Short answer: physics and molecular orbital theory.
Long answer:
Pigment based colours work like this. All molecules have electrons, those electrons lie in their lowest-energy states, but they can be excited to higher energy levels by photons. If a photon bumps an electron up to a higher level, that photon of exactly that energy gets absorbed, but all other photons of all other energies pass through. You observe what’s left. If a pigment absorbs violet photons, you see the colour complementary to violet, which is yellow. If a pigment absorbs both violet and red photons, you’ll see the colours in between: OYGCB, which you’ll perceive as green.
For you to observe blue, the pigment needs to absorb orange, but no other colours in the higher-energy range of the visible spectrum. No yellow or green or cyan or violet absorption, or else the perceived colour is skewed. So it has to absorb one specific type of photon, and excite electrons by about 2 eV, but there cannot be any other energy levels above it: no other places to excite the electron at 2.2 or 2.4 or 2.5 or 3.0 eV, just the one excited state at 2eV and nothing else.

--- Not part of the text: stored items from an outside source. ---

Formula  Space group  Case  Method  Remark  Result
Au2 Bi1 In2 Sb1  P-4m2, #115  Sn substituting for In (site 1 of 2), 25% Sn  r2SCAN+rVV10  -  electronic DOS in a window of about ±0.4 eV centered on the Fermi energy 0.402 states/eV per atom
Al1 Hf2 Mg1 Ni4  P-3m1, #164  -  r2SCAN+rVV10  -  mean atomic volume 14.5 Å³ per atom
MgZr6Al  P4/mmm  In substituting for Mg, 1 in 4  r2SCAN  -  energy of substitution -1.38 eV
Cd1 H1 Rb2 Sb1  P21/m, #11  (010) surface, 4.7 Å film  r2SCAN  -  E_vac − E_CBM 1.19 eV
Np1 S2  P4/nmm, #129  P substituting for S (8-fold site), 1 in 16  PBEsol  -  lattice parameter along the a axis 3.834 Å; unit cell dimension c 7.531 Å; avg. dopant–NN distance (8 neighbors) 2.652 Å; relative variation of the volume per atom -0.153 %
Au1 P1 Sr1  P-6m2, #187  -  r2SCAN  -  mean atomic volume 23.1 Å³ per atom
MnP-type PtGe  Pnma, #62  -  HSE03  -  electronic DOS in a window of about ±0.2 eV centered on the Fermi energy 0.224 states/eV per atom
Al2 Ba1 Te4  P4/nbm, #125  (101) surface, 13.1 Å film  HSE06  -  E_vac − E_CBM 3.38 eV
ordered Hg0.4Zn0.6Se0.6Te0.4  R3m, #160  (11-20) surface, 6.3 Å film  r2SCAN+rVV10  doubtful: it includes the strain energy of another functional's geometry  surface energy 0.35 J/m^2
ordered In0.2Ga0.8As0.6Sb0.4  R3m, #160  -  PET-OMAD-S (machine-learned potential)  -  K0 54 GPa
Ir1 Ru1 Y4  C2/c, #15  neutral missing Y atom (12-fold site), 24-atom cell, from the pure elements  PET-OMat-S (machine-learned potential)  -  formation energy E_f 2.27 eV
MgScPd6  P4/mmm  neutral Pd-on-Mg antisite, 32-atom cell, from the pure elements  HSE06  doubtful: it includes the strain energy of another functional's geometry  formation energy E_f 2.05 eV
Calculated properties

When P4O10 (R3c) is measured, the formation enthalpy is -713.2 kcal/mol (hexagonal (H form), 298 K). r²SCANh predicts that hexagonal P4O10 (R3c) has a formation energy per atom of -2.10 eV per atom.
revTPSS gives orthorhombic BiO(IO3) (Pca21) a formation energy per atom of -0.77 eV per atom.
HSE06 with spin-orbit coupling predicts that triclinic Ba2B10O17 (P-1) (based on the r2SCAN crystal structure) has a computed minimum direct band gap of 7.72 eV.
HSE06 hybrid DFT predicts that rhombohedral PrAlO3 (remark: 4f levels left out) has a computed minimum direct band gap of 5.61 eV.
When In2Te3 (F-43m) is measured, the volume is 35.18 Å³/atom (diffraction). rev-vdW-DF2 predicts that In2Te3 (Imm2) has a V/N of 36.2 A^3/atom.
Experimentally, CsTa3O6(SeO3)2 (P-3m1) has a = 5.515, c = 10.571 Å (293 K, diffraction). revTPSS gives trigonal CsTa3O6(SeO3)2 (P-3m1) an a-axis length of 5.566 angstrom and a length of lattice vector c of 10.911 angstrom.
Experimentally, ZnS (F-43m) has a formation enthalpy of -1.068 eV/atom. DFT (PBE) gives zinc-blende ZnS a formation energy per atom of -0.82 eV per atom.
r²SCAN0 predicts that LiYbW2O8 (P2/c) has a site-resolved spin magnetic moment of Yb of 0.99 Bohr magnetons.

Simulation summary

Within DFT (r2SCAN), Ti4MnRh3(110) [No. 123] (8.4 Å thin film) is found to have a surface energy γ of 2.21 J m-2. Within GFN1-xTB (tight binding), a neutral missing Si atom (site 2 of 6) in SnSi6C2Ge5 [No. 1] (28-atom supercell) is found to have a density of states within about 0.4 eV of the Fermi energy of 0.288 states/eV per atom. SrHOI [No. 12] was studied in DFT (LDA) (remark: doubtful: it includes the strain energy of another functional's geometry), where its formation energy per atom equals -2.16 eV atom⁻¹. Within hybrid DFT (HSE06), CsIn3 [No. 22] is found to have a calculated widest DOS gap near the Fermi level EF of 0.214 eV and a calculated occupied-unoccupied gap of 0.214 eV.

{"formula": "Ti2Cu6B", "sg": "Fm-3m", "case": "in the Ti2Ir6B lattice", "xc": "GGA-PBEsol", "net magnetic moment μ [μB per atom]": 0.25}
{"formula": "RuPtCu2Al2", "sg": "Fmm2", "case": "in the RuCoCu2Al2 lattice", "xc": "r²SCAN", "calculated bandgap [eV]": 0.00}
{"formula": "Sr3TiGeO7", "sg": "I4mm", "case": "in the Sr3TiSnO7 lattice", "xc": "HSEsol", "calculated min. direct gap [eV]": 3.708}
{"formula": "FeRhPdMn", "sg": "I-4m2", "xc": "r²SCAN", "remark": "doubtful: it relaxed to a cell whose proportions differ from the given one's by over 8%", "density of states within about 0.2 eV of the Fermi energy [states/eV per atom]": 0.419, "mean Fermi velocity ⟨vF⟩ [10⁵ m/s]": 4.747, "near-EF spin polarization [%]": 23.87, "highest spin moment of any atom [Bohr magnetons]": 4.031}
{"formula": "Ta3MnFe2", "sg": "P4/mmm", "xc": "LDA (VWN)", "near-EF spin polarization [%]": 60.08}
{"formula": "ordered Cd0.75Hg0.25S", "sg": "Pmm2", "xc": "HSE", "formation energy per atom [eV atom⁻¹]": -0.61}
{"formula": "Pb5MgSe3S3", "sg": "P4/mmm", "xc": "GGA-PBEsol", "formation energy per atom [eV atom⁻¹]": -0.64}
{"formula": "ordered TiI2.5Br0.5", "sg": "Amm2", "xc": "LDA", "remark": "doubtful: the gap is so narrow that the bands may be crossed or inverted", "calculated min. direct gap [eV]": 0.123}
{"formula": "Y3CuAg2Al3", "sg": "P-62m", "xc": "r²SCAN", "formation energy per atom [eV atom⁻¹]": -0.49}
{"formula": "Ag5FI4", "sg": "I4/mmm", "xc": "GFN1-xTB (tight binding)", "electron band mass [mₑ]": 0.59}
{"formula": "Hg2Zn3S2Te3", "sg": "R3m", "case": "-3% uniaxial strain along [1-100]", "xc": "MACE-MPA-0 (machine-learned potential)", "atomic volume [A^3/atom]": 28.3}
{"formula": "ordered Cs0.25Rb0.25Li0.5Br", "sg": "Imm2", "case": "sheared by +3.6% between the [100] and [010] axes", "xc": "optPBE-vdW", "calculated bandgap [eV]": 4.29}
{"formula": "PbHg6Te7", "sg": "R3m", "xc": "AM05", "formation energy per atom [eV atom⁻¹]": -0.20}
{"formula": "C2H6Zn", "sg": "P2_1/c", "case": "under 1 GPa pressure", "xc": "rMGGAC", "remark": "doubtful", "directionally averaged hole effective mass (harmonic mean) [mₑ]": 2.229}
{"formula": "TaZnAl2", "sg": "I-4m2", "xc": "GGA-PBEsol", "lowest zone-centre optic mode frequency (negative when imaginary) [cm-1]": 134.4}
{"formula": "WC-type RuB", "case": "under 6 GPa pressure", "xc": "PET-MAD-S 1.6 (machine-learned potential)", "atomic volume [A^3/atom]": 9.8}
{"formula": "BaFe4O7", "sg": "P63/m", "xc": "TM", "remark": "not the ground state; doubtful: it includes the strain energy of another functional's geometry", "formation energy per atom [eV atom⁻¹]": -1.50}
{"formula": "C4H12Br4FeP", "sg": "F-43m", "xc": "r²SCAN+D3(BJ)", "net magnetic moment μ [μB per atom]": 0.23}
{"formula": "ordered Na0.25Li0.75O", "sg": "P-1", "case": "56% unlike-species pairs, P-1 ordering", "xc": "TASK", "remark": "doubtful: the cells may differ in a second way, such as a distortion that only some of them made, so their differences needn't come from the stated change", "calculated bandgap [eV]": 3.80}
{"formula": "Ga7AlSe5S3", "sg": "P3m1", "case": "+4.5% shear strain between [1-100] and [11-20]", "xc": "rev-vdW-DF2", "directionally averaged hole effective mass (harmonic mean) [mₑ]": 0.298, "E_strain [meV per atom]": 5.412, "shear stress [GPa]": 1.618}
{"formula": "LaYO3", "sg": "Imma", "xc": "GGA-PBEsol", "electron band mass [mₑ]": 0.71}
{"formula": "BaSrInSbO6", "sg": "F-43m", "xc": "r²SCAN", "atomic volume [A^3/atom]": 13.9}
{"formula": "CsBi4Te6", "sg": "C2/m", "case": "(100) biaxial strain, ε = -1%", "xc": "r²SCAN", "electron band mass [mₑ]": 0.23}
{"formula": "Ga3NP2", "sg": "P3m1", "xc": "GGA-PBEsol", "bulk modulus [GPa]": 99}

First-principles data

HfTi₃Se₅O₃ [Pmm2]
functional: DFT-PBEsol
d_max from Hf to its first coordination shell: 2.027 Å

HfZrSe4 [C2/m], +1% biaxial strain in the (100) plane
functional: PBE+D3(BJ)
d_max from Hf to its first coordination shell: 2.678 Å
strain perpendicular to the (100) plane: -0.394 %

HfVSiGe [Pmm2], (001) plane strained biaxially by +3.6%
functional: DFT-PBEsol
d_max from Hf to its first coordination shell: 3.068 Å
strain perpendicular to the (001) plane: -3.482 %

HfTi₃N₄ [Cmmm]
functional: DFT-PBEsol
d_max from Hf to its first coordination shell: 2.180 Å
First-principles data

Ta₂WMo₂ (Fmmm)
functional: r²SCAN
length of lattice vector a: 3.189 Å
b-axis length: 4.609 Å
c-axis length: 22.60 Å
calculated density: 14.75 g/cm3
mean nearest-neighbor separation: 2.729 Å
shortest interatomic distance: 2.701 Å

Ge₃N₄ (trigermanium tetranitride) (I4̄3d), N-site C, 6.25% C-doped
functional: GGA-PBEsol
net μ_spin per cell: 1 μ_B
largest local spin magnetic moment μ_spin: 0.398 μ_B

Simulation summary

compound	case	functional	remark	Arrhenius E_des for intact molecular desorption at 400 °C [eV]	log10 of the pre-exponential factor for molecular desorption in s⁻¹ at 400 °C	log10 of the rate constant for non-dissociative desorption in s⁻¹ at 250 °C	log10 of the rate constant for non-dissociative desorption in s⁻¹ at 400 °C	log10 of the rate constant for non-dissociative desorption in s⁻¹ at 550 °C
a-SiO₂ (4.1 OH/nm²)	MoO2Cl2 adsorbed on a full inhibitor layer of trimethoxy(propyl)silane (bound by Si(nPr)(OMe)3 + H* → SiC5H13O2* + CH4O; 2.8 per nm²), less one molecule per cell,, 1.45 nm² cell	transition-state theory on r2SCAN+rVV10	not checked against measurements; one patch of a glass that a learned potential made; the slab has a lower form; with estimated vibrations	0.83	17.6	9.6	11.4	12.5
Calculated properties

GGA-PBEsol gives the (11-20) surface plane of Ir₂BiO₆ (P-31m) (7.9 Å film) (remark: not the ground state) a D(E) averaged from about 0.2 eV below to about 0.2 eV above EF of 0.714 states/eV per atom, a spin polarization ratio near the Fermi energy of 4.13 % and a maximum atom-resolved spin moment of 0.164 μB.
r2SCAN0 predicts that Mg₂ZnO₃ (P-3m1) has a computed maximum gap around the Fermi energy of 6.238 eV and a computed highest occupied to lowest unoccupied eigenvalue gap of 6.238 eV.
GGA-PBEsol predicts that the (010) surface of SnO (P212121) (10.9 Å film) has a surface energy σ of 0.54 J m⁻².
r²SCAN gives the (001) surface plane of ZnSi₂O₅ (Cmcm) (14.6 Å film) a surface energy σ of 0.71 J m⁻².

Task: estimate the LDA result for HgLi<sub>2</sub>GeS<sub>2</sub>Se<sub>2</sub> (Fmm2) (-1% (001) biaxial strain) (remark: doubtful).
Answer: hole conductivity effective mass (directional harmonic mean) 0.998 m₀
[r2SCAN+rVV10] P4/mbm Hf3Si2(110) on Pm-3m KZnF3(110): shortest distance across = 2.12 Å, interface dipole = 0.151 eV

Task: estimate the PET-MAD-S 1.6+D3(BJ) (machine-learned potential) result for Ga8P3As5 (space group #160).
Answer: average volume per atom 21 A^3/atom

Task: estimate the PET-OMat-S (machine-learned potential) result for GeSi5 (space group #156).
Answer: bulk modulus K 82 GPa

Task: estimate the DFT (LDA) result for W3MoS3Se5 (space group Cm) (+0.8% biaxial strain in the (100) plane).
Answer: calculated band-gap energy 0.7 eV

Task: estimate the DFT (LDA) result for PbSiGe2 (space group #115) (ε_biax = -1% in the (001) plane).
Answer: DOS within ~0.2 eV of E_F 0.056 states/eV per atom, strain energy per atom 1.803 meV atom⁻¹ and mean biaxial stress (tension positive) -1.132 GPa

Q: What does MACE-MPA-0 (machine-learned potential) give for ScTaO4 (space group Cmc21)?
A: The formation energy per atom is -3.3 eV atom⁻¹.

Task: estimate the DFT-PBEsol result for Sc2AlGaO6 (space group #8) (ε_biax = +2.4% in the (010) plane) (remark: doubtful).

That’s very hard to do. Most molecular structures will give you lots of excited states that are relatively close together. It requires some unusually restrictive structural features in the molecule to limit the excited states like that. And it’s difficult for Nature to synthesize those molecules.
That’s not a problem for other colours. You want yellow? Fine. Absorb violet. And absorb everything above it, too, but that’s UV and humans can’t see it. You want green? Fine? Absorb red and also absorb violet, leave the green. Multiple excited states at 2.0 and 3.0 eV, no problem. But just absorb orange and nothing else? Tricky.